Mastiff: 3rd (+5 to hit, 1d6+3 (6) damage) to 8th (+6 to hit, 1d6+4 (7) damage), DC 11 to knock prone. I'd call this slightly inferior at all levels.
Panther: 3rd (+6 to hit, 1d6+4 (7) damage) to 8th (+7 to hit, 1d6+5 (8) damage). Can knock prone on a pounce (DC 12). This is slightly better than TWF at 3rd level but slightly worse at 8th.
Poisonous Snake: 3rd: +7 to hit (8th +8 to hit), 3 (8th: 4) damage plus either 2d4 (5) on a failed DC10 save or 2d4/2 (2) on a successful save -- average 6 at 3rd and 7 at 8th given a 50/50 save . That's better accuracy at 3rd but equal or inferior in damage, plus its dependent on a fairly easy save.
Wolf: 3rd (+6 to hit, 2d4+4 (9) damage) to 8th (+7 to hit, 2d4+5 (10) damage), advantage if attacking with an ally, trip on DC11 STR failure. This is the superior companion choice of the PHB options -- but I'd argue not absolutely superior give the other tradeoffs between fighting style and companions.
... And of course the TWF off-hand attack can't be killed, immobilized, held, charmed, or any of the other things an animal companion is exposed to -- at 3rd level, the best choice above is AC 15 with 12 hp, rising to AC 16 with 32 hp at 8th level. The Hunter doesn't have to worry about defending his class ability, though the Beastmaster gains a distraction and additional hp sink, for a little while.

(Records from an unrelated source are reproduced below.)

At the r2SCAN on HSE06 geometries level, a defect pair of a silicon interstitial and a substitutional boron dopant (Si<sub>i</sub>–B<sub>Si</sub>) in Si-I (charge 0, spin 1/2, about Cs symmetry, nucleus: Si with 4 Si at 2.32 to 2.35 Å, 6.67 Å from the atom with the most spin) (remark: this charge is never the stable one) shows an integrated spin magnetization in the atom's Voronoi volume of 0.020 electrons.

VPt3Zn2 [P4/mmm]; r2SCAN; bulk modulus B0: 201 GPa
Sr2Ag3Zn2 [C2/m]; r2SCAN; bulk modulus B0: 46 GPa
Y3AlN [Pm-3m]; r2SCAN; bulk modulus B0: 93 GPa
La3Pd2Si2N3 [I4/mmm]; r2SCAN; bulk modulus B0: 139 GPa
LaYTi2O6 [Pmc21]; r²SCAN+U; bulk modulus B0: 178 GPa
RbMnBr3 [P63cm]; r²SCAN+U+rVV10; bulk modulus B0: 19 GPa
Y2Ir5P2 [P4/mmm]; r2SCAN; bulk modulus B0: 202 GPa
KCoP3O9 [P-6c2]; r²SCAN+U; bulk modulus B0: 68 GPa
Ag2Zn7Ga2 [C2/m]; r2SCAN; bulk modulus B0: 80 GPa
KPb2Br5 [I4/mcm]; r²SCAN+rVV10; bulk modulus B0: 22 GPa
Ta3Mo [P21/m]; r2SCAN; bulk modulus B0: 217 GPa
Mn2Pt9In [P4/mmm]; r2SCAN; bulk modulus B0: 223 GPa
Y5Rh4Pd [P4/mmm]; r2SCAN; bulk modulus B0: 112 GPa
BiSc2IrO8 [Cmmm]; r2SCAN; bulk modulus B0: 180 GPa
HfZrZn [I4mm]; r2SCAN; bulk modulus B0: 112 GPa
Zr4PdSn [P4/mcc]; r2SCAN; bulk modulus B0: 118 GPa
Calculated properties

yttrium-doped HfO2, monoclinic P21/c polymorph, 6.25% cation-site substitution, 1.56% of O sites vacant as compensation, clamped to the polar phase's (001) plane at +1% biaxial strain, in its own lowest orientation, one quasi-random Hf30Y2O63 cell by r2SCAN+rVV10 -> mean Born effective charge of Y 3.91 e, mean Born effective charge of Hf 5.10 e, mean Born effective charge of O -2.55 e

Simulation summary

tetraarsenic triselenide (R-3m, No. 166), at a pressure of 4.5 GPa by vdW-DF3-opt1 (remark: without LO-TO splitting) → ω$_{max}$(Γ) 265 cm-1
Ca$_2$IrO$_3$ (Immm, No. 71) by SevenNet-0 (machine-learned potential) (remark: without LO-TO splitting) → ω$_{max}$(Γ) 724 cm-1
IrNi$_7$ (Fm-3m, No. 225) by DFT (PBEsol) (remark: without LO-TO splitting) → ω$_{max}$(Γ) 307 cm-1
MnAu$_5$ (Cmmm, No. 65) by DFT (PBEsol) (remark: without LO-TO splitting) → ω$_{max}$(Γ) 174 cm-1
iron disilicide (P4/mmm, No. 123) by DFT-LDA (remark: without LO-TO splitting) → ω$_{max}$(Γ) 561 cm-1
NbVB$_2$ (Pmc2$_1$, No. 26) by DFT (PBEsol) (remark: without LO-TO splitting) → ω$_{max}$(Γ) 742 cm-1
Ba$_6$MgZnSe$_8$ (R32, No. 155) by DFT (r2SCAN) (remark: without LO-TO splitting) → ω$_{max}$(Γ) 371 cm-1
Mn$_2$NiPt$_9$ (P-3m1, No. 164), +2.4% biaxial strain in (0001), no Poisson relaxation by DFT (r2SCAN) (remark: without LO-TO splitting) → ω$_{max}$(Γ) 195 cm-1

Overall, I think that makes a TWF bonus attack equal or slightly better than a beast attack under most conditions -- which then swings clearly in favor of TWF if Colossus Slayer or the use of large weapons via the Dual Wielder feat come into play -- but
only if the beastmaster is getting the beast attack as a bonus action, not as an either-or as written now.
2) It makes choosing TWF an inferior option. All other fighting styles now provide a bonus in addition to being a beastmaster, while TWF does not. The ranger can still get his +2 to archery, or whatever.
Not really; it makes it still a reasonable choice. Consider:
- The archery +2 to hit only applies to archery attacks; it doesn't apply for beast attacks. It doesn't grant an extra attack.
- Duelist +2 to damage doesn't apply to beast attacks; it doesn't grant an extra attack.
- Defense (+1 AC) is the only choice that applies all the time, but it doesn't affect attacks. TWF can match it by taking the Dual Wielder feat later on (also gaining the ability to dual-wield 1d8 weapons instead of just 1d6, which bumps all of the comparisons above by a point of damage in favor of TWF).
Frankly, in terms of offensive ability, the three styles above are basically inferior to TWF as far as the ranger is concerned since only TWF enables a fully capable additional attack. The beastmaster who takes TWF only makes the tradeoff when the beast attacks and retains full attack otherwise; a non-TWF style gains an attack to equal the TWF'er beastmaster ... and is still likely a bit behind a ranger with the same or TWF fighting style who takes the Hunter approach and Colossus Slayer ability.
Yes, the TWF option I proposed is a bit of a kludge, and I'd love to hear alternate suggestions, but I still think it's the best option thus far, in terms of balance.
My nomination is this:
Change the mechanic to read: "You gain a bonus action to direct your animal companion to take the Attack, Dash, Disengage, Dodge, or Help action. On a turn where you do not direct your companion, it continues to perform the last command given until that is no longer possible, at which time it takes the Dodge action until directed otherwise."
At 7th level: "On any turn when you and your companion use attack the same opponent, you each gain advantage on your first attack."
It doesn't make the choices equal, but makes them close enough to be equivalent that there's a more reasonable choice between the two than there is now.